Pita bread is so perfect with hummus. Something about how the bread tears apart makes for the best dipping. Plus you can make pita chips! Normally I go for white pita bread when I make it but I decided to give a whole wheat version a try and it came out perfect. The storebought whole wheat pita bread seems to have a little extra chew that isn’t always pleasant but these didn’t have that at all.

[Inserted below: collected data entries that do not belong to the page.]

Computed values

* monoclinic Sb₂SeTe₂ (space group C2/m), 2D form, N = 2 layers: DFT-HSE06 theoretical smallest direct gap 0.490 eV [expt.: bulk Sb2SeTe2 (alloy, R-3m): band gap 0.24 eV (300 K, infrared transmission)]
* rhombohedral AcCsS₂ (space group R3m), (11-20) surface plane, thickness t = 4.4 Å: DFT-HSE06 theoretical band gap 3.34 eV
* rhombohedral P₂S₆Ti (space group R3), 2D form, N = 2 layers: HSE06+D3 ionization potential 7.03 eV
* orthorhombic Nb₈Pd (space group Fmmm), (001) surface plane, thickness t = 20.6 Å: DFT-r2SCAN work function 4.58 eV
Computed values

| Formula | Symmetry | Theory | Al 3p electron count per atom (filled states) | Occupied Al 3p band center relative to the Fermi level [eV] |
|---|---|---|---|---|
| ordered CuGa1.5Al0.5 | P-4m2, #115 | r²SCAN | 2.1 | -3.95 |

They were just the right amount of chewiness.

Whole Wheat Pita Bread

Ingredients
  • 1 tablespoon sugar
  • 1 package dry yeast (about 2 1/4 teaspoons)
  • 1 cup plus 2 tablespoons warm water (100° to 110°)
  • 10 ounce bread flour (about 2 1/4 cups)
  • 4.75 ounces white whole-wheat flour (about 1 cup), divided
  • 2 tablespoons plain Greek yogurt
  • 1 tablespoon extra-virgin olive oil
  • 3/4 teaspoon salt
  • Olive oil cooking spray
Instructions
  1. Dissolve sugar and yeast in 1 cup plus 2 tablespoons warm water in a large bowl; let stand 5 minutes. Weigh or lightly spoon flours into dry measuring cups; level with a knife. Add bread flour, 3 ounces (about 3/4 cup) whole-wheat flour, yogurt, oil, and salt to the yeast mixture; beat with a mixer at medium speed until smooth. Turn the dough out onto a floured surface. Knead dough until smooth and elastic (about 10 minutes); add enough of remaining whole-wheat flour, 1 tablespoon at a time, to prevent dough from sticking to hands (dough will feel sticky). Place dough in a large bowl coated with cooking spray, turning to coat top. Cover and let rise in a warm place (85°), free from drafts, for 45 minutes or until doubled in size.
  2. Position the oven rack on the lowest shelf. Preheat the oven to 500°.
  3. Divide dough into 8 portions. Working with one portion at a time, gently roll each portion into a 5 1/2-inch circle. Place 4 dough circles on each of 2 baking sheets heavily coated with cooking spray. Bake, 1 sheet at a time, at 500° for 8 minutes or until puffed and browned. Cool on a wire rack.